For details about the mechanics of Beam pipeline programming, review the following topics about the programming model:

After you review the steps that the code performs, you can run the pipeline.

Create a cloud storage bucket

Run the pipeline code

  1. In the Google Cloud console, open Cloud Shell.

    Open Cloud Shell

  2. Set the environment variables for your project and pipeline script

    export PROJECT_ID=PROJECT_ID
    export REGION=us-central1
    export DESTINATION_TABLE=recordings_by_artists_dataflow
    export DATASET=musicbrainz
    

    Replace PROJECT_ID with the project ID of your Google Cloud project.

  3. Make sure that gcloud is using the project you created or selected at the beginning of the tutorial:

    gcloud config set project $PROJECT_ID
    
  4. Following the security principle of least privilege, create a service account for the Dataflow pipeline and grant it only the necessary privileges: the roles/dataflow.worker, roles/bigquery.jobUser, and the dataEditor role on the musicbrainz dataset:

    gcloud iam service-accounts create musicbrainz-dataflow
    export SERVICE_ACCOUNT=musicbrainz-dataflow@${PROJECT_ID}.iam.gserviceaccount.com
    gcloud projects add-iam-policy-binding ${PROJECT_ID} \
        --member=serviceAccount:${SERVICE_ACCOUNT} \
        --role=roles/dataflow.worker
    gcloud projects add-iam-policy-binding ${PROJECT_ID} \
        --member=serviceAccount:${SERVICE_ACCOUNT} \
        --role=roles/bigquery.jobUser
    bq query  --use_legacy_sql=false \
        "GRANT \`roles/bigquery.dataEditor\` ON SCHEMA musicbrainz 
         TO 'serviceAccount:${SERVICE_ACCOUNT}'"
    
  5. Create a bucket for the Dataflow pipeline to use for temporary files, and grant the musicbrainz-dataflow service account Owner privileges to it:

    export DATAFLOW_TEMP_BUCKET=gs://temp-bucket-${PROJECT_ID}
    gsutil mb -l us ${DATAFLOW_TEMP_BUCKET}
    gsutil acl ch -u ${SERVICE_ACCOUNT}:O ${DATAFLOW_TEMP_BUCKET}
    
  6. Clone the repository that contains the Dataflow code:

    git clone https://github.com/GoogleCloudPlatform/bigquery-etl-dataflow-sample.git
    
  7. Change directory to the sample:

    cd bigquery-etl-dataflow-sample
    
  8. Compile and run the Dataflow job:

    ./run.sh simple
    

    The job should take about 10 minutes to run.

  9. To see the progress of the pipeline, in the Google Cloud console, go to the Dataflow page.

    Go to Dataflow

    The status of the jobs is shown in the status column. A status of Succeeded indicates that the job is complete.

  10. (Optional) To see the job graph and details about the steps, click the job name, for example, etl-into-bigquery-bqetlsimple.

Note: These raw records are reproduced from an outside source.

Computed values

With r2SCAN+SOC, we obtain for a (001) slab of NbWB in Cmcm, #63 (4.7 Å thick layer) a near-Fermi-level density of states (DOS, window half-width ≈ 0.2 eV) of 0.431 states/eV per atom. Calculations on Ba3Sr3Sn2PbGe3 in C2, #5 with PET-OMAD-S (machine-learned potential) yield a formation enthalpy of -0.6 eV per atom. With HSE, we obtain for a (110) slab of Ir4RhAl5 in P4/mmm, #123 (6.3 Å thick layer) (remark: doubtful: it includes the strain energy of another functional's geometry) a surface energy σ of 2.2 J m-2. With PET-OMat-S+D3(BJ) (machine-learned potential), we obtain for ZrMoN2 in P31m, #157 a C44 of 152.6 GPa, a Poisson's ratio (Hill) of 0.284, a polycrystalline P-wave velocity of 7.700 km s⁻¹, a transverse elastic wave velocity in the polycrystal of 4.227 km s⁻¹ and a Debye temperature ΘD from the average sound velocity of 621.0 K. Calculations on Mg2TiAu3 in P4/mmm, #123 with r²SCAN yield a unit-cell parameter a of 3.155 Å, a cell length c of 10.46 Å, a density of 10.96 g/cm^3, a mean NN distance of 2.828 Å and a min. internuclear distance of 2.823 Å. Calculations on As_Pt in fluorite-type PtAl2 in Fm-3m, #225 (1 out of 16) with r²SCAN yield a unit-cell parameter a of 5.915 Å, an average distance from the dopant site to its 8 nearest neighbors of 2.691 Å and a relative change in mean atomic volume of 0.558 %. With DFT-LDA, we obtain for a (11-20) slab of RbCdIrCl6 in P312, #149 (9.8 Å thick layer) a calculated band-gap energy of 0.8 eV. Calculations on Mo2Cr in P-3m1, #164 with r²SCAN yield a unit-cell parameter a of 4.315 Å, a cell length c of 2.667 Å, a density of 9.417 g/cm^3, a mean NN distance of 2.642 Å and a min. internuclear distance of 2.642 Å. With HSEsol, we obtain for an ultrathin sheet of Cu2SnCl6 in R-3, #148 (layer number N = 1) a calculated band-gap energy of 2.4 eV. Calculations on an ultrathin sheet of ordered In0.5Ga0.5Te in P-3m1, #164 (3-layer stack) with rVV10 (remark: doubtful) yield an ionization potential of 5.0 eV. With MACE-MPA-0 (machine-learned potential), we obtain for Mg3Y3Au2Ga in P-62m, #189 a B0 of 65 GPa. Calculations on ordered Ta0.5Nb0.5CuAl in Amm2, #38 with HLE17 yield a near-Fermi-level density of states (DOS, window half-width ≈ 0.4 eV) of 0.734 states/eV per atom. With HSE, we obtain for neutral Vac_Si (next to 1 Pd, 6 Ru and 2 Zr) in Zr2Ru3PdSi3 in Amm2, #38 (supercell of 36 atoms) a near-Fermi-level density of states (DOS, window half-width ≈ 0.4 eV) of 0.369 states/eV per atom. Calculations on S substituting for Se in CaLaSe2 in I41/amd (1 in 16) with GGA-PBEsol yield an energy of substitution of -0.3 eV. With GGA-PBEsol, we obtain for the (11-20) surface of FeCo6Pd in P3m1 (5.0 Å film) a near-Fermi-level density of states (DOS, window half-width ≈ 0.2 eV) of 1.160 states/eV per atom, a spin polarization near the Fermi level of -66.86 % and a highest spin magnetic moment among all atomic sites of 2.864 Bohr magnetons. Calculations on SrPuO4 in R-3m with PBEsol+U yield a highest spin magnetic moment among all atomic sites of 2.635 Bohr magnetons.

First-principles data

orthorhombic Mg₃Zn₂ (space group No. 71), (100) surface plane, d_slab = 8.8 Å / HSE06 (remark: doubtful: it includes the strain energy of another functional's geometry) / surface energy: 0.85 J/m2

First-principles data

Compound  Symmetry  Theory  Elastic constant C44 [GPa]  Poisson's ratio (Hill average)  Longitudinal speed of sound in a polycrystal [km/s]  Transverse speed of sound in a polycrystal [km/s]  Elastic Debye temperature [K]
MgAg2GeS4  No. 82  PET-OMAD-S (machine-learned potential)  20.47  0.377  4.468  1.983  238.7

First-principles data

r2SCAN run on FeSi3 (space group Pbam) finished: crystallographic density Dx = 4.38 g cm⁻³, decomposition energy (negative if stable) = 85 meV/atom, cohesive energy = 4.80 eV per atom, density of states at the Fermi energy = 0.16 per eV per atom
r²SCAN+U run on CaCu3Al2Os2O12 (space group Pn-3), no spin finished: crystallographic density Dx = 7.36 g cm⁻³, density of states at the Fermi energy = 0.626 per eV per atom
r2SCAN run on PaCmFe4 (space group P-3m1) finished: crystallographic density Dx = 11.83 g cm⁻³, decomposition energy (negative if stable) = 43 meV/atom, cohesive energy = 4.77 eV per atom, density of states at the Fermi energy = 1.04 per eV per atom
r²SCAN+rVV10 run on Pt2TeSe4 (space group P-1) finished: crystallographic density Dx = 8.67 g cm⁻³, decomposition energy (negative if stable) = 28 meV/atom, cohesive energy = 4.00 eV per atom, density of states at the Fermi energy = 0.15 per eV per atom
r2SCAN run on BaKr2F6 (space group C2/m) finished: crystallographic density Dx = 3.68 g cm⁻³, decomposition energy (negative if stable) = 53 meV/atom, cohesive energy = 2.20 eV per atom
r2SCAN run on Ta2NbCo9 (space group P-3m1) finished: crystallographic density Dx = 11.49 g cm⁻³, decomposition energy (negative if stable) = 39 meV/atom, cohesive energy = 5.46 eV per atom, density of states at the Fermi energy = 0.67 per eV per atom
r²SCAN+rVV10 run on ZnGaSnSb3 (space group C222_1) finished: crystallographic density Dx = 5.68 g cm⁻³, decomposition energy (negative if stable) = 3 meV/atom, cohesive energy = 2.88 eV per atom
r2SCAN run on MnP-type PtGe (space group Pnma) finished: crystallographic density Dx = 13.54 g cm⁻³, decomposition energy (negative if stable) = -32 meV/atom, cohesive energy = 5.25 eV per atom, density of states at the Fermi energy = 0.24 per eV per atom
r²SCAN+rVV10 run on SrAuAs (space group P63/mmc) finished: crystallographic density Dx = 8.18 g cm⁻³, decomposition energy (negative if stable) = -122 meV/atom, cohesive energy = 3.99 eV per atom, density of states at the Fermi energy = 0.03 per eV per atom
r²SCAN+rVV10 run on Sc4Se5 (space group P21/c) finished: crystallographic density Dx = 4.84 g cm⁻³, decomposition energy (negative if stable) = 0 meV/atom, cohesive energy = 5.34 eV per atom, density of states at the Fermi energy = 0.41 per eV per atom
r²SCAN+U run on NiCr2ZrO6 (space group Pna2_1) finished: crystallographic density Dx = 5.53 g cm⁻³, decomposition energy (negative if stable) = 125 meV/atom
r2SCAN run on W2RhZn (space group Pmmn) finished: crystallographic density Dx = 15.18 g cm⁻³, decomposition energy (negative if stable) = 342 meV/atom, cohesive energy = 5.61 eV per atom, density of states at the Fermi energy = 0.79 per eV per atom
r²SCAN+rVV10 run on Na3SmSb2 (space group Ia-3) finished: crystallographic density Dx = 3.93 g cm⁻³, decomposition energy (negative if stable) = 65 meV/atom
r²SCAN+rVV10 run on Au2O (space group Pn-3m) finished: crystallographic density Dx = 13.10 g cm⁻³, cohesive energy = 3.41 eV per atom
r²SCAN+U run on MnGa3O6 (space group P1) finished: crystallographic density Dx = 6.08 g cm⁻³
r2SCAN run on BaTi4Cu2 (space group P4/mmm) finished: crystallographic density Dx = 4.89 g cm⁻³, decomposition energy (negative if stable) = 33 meV/atom, cohesive energy = 4.15 eV per atom, density of states at the Fermi energy = 0.54 per eV per atom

  11. When the job has completed, go to the BigQuery page.

    Go to BigQuery

  12. To run a query on the new table, in the Query editor pane, enter the following:

    SELECT artist_name, artist_gender, artist_area, recording_name, recording_length
    FROM musicbrainz.recordings_by_artists_dataflow
    WHERE artist_area is NOT NULL
          AND artist_gender IS NOT NULL
    LIMIT 1000;
    

    The result pane will show a set of results similar to the following:

    Row artist_name artist_gender artist_area recording_name recording_length
    1 mirin 2 107 Sylphia 264000
    2 mirin 2 107 Dependence 208000
    3 Gaudiburschen 1 81 Die Hände zum Himmel 210000
    4 Sa4 1 331 Ein Tag aus meiner Sicht 221000
    5 Dpat 1 7326 Cutthroat 249000
    6 Dpat 1 7326 Deloused 178000

    The actual output may differ as the results are not ordered.

Cleanse the data

Next, you make a slight change to the Dataflow pipeline so that you can load lookup tables and process them as side inputs, as shown in the following diagram.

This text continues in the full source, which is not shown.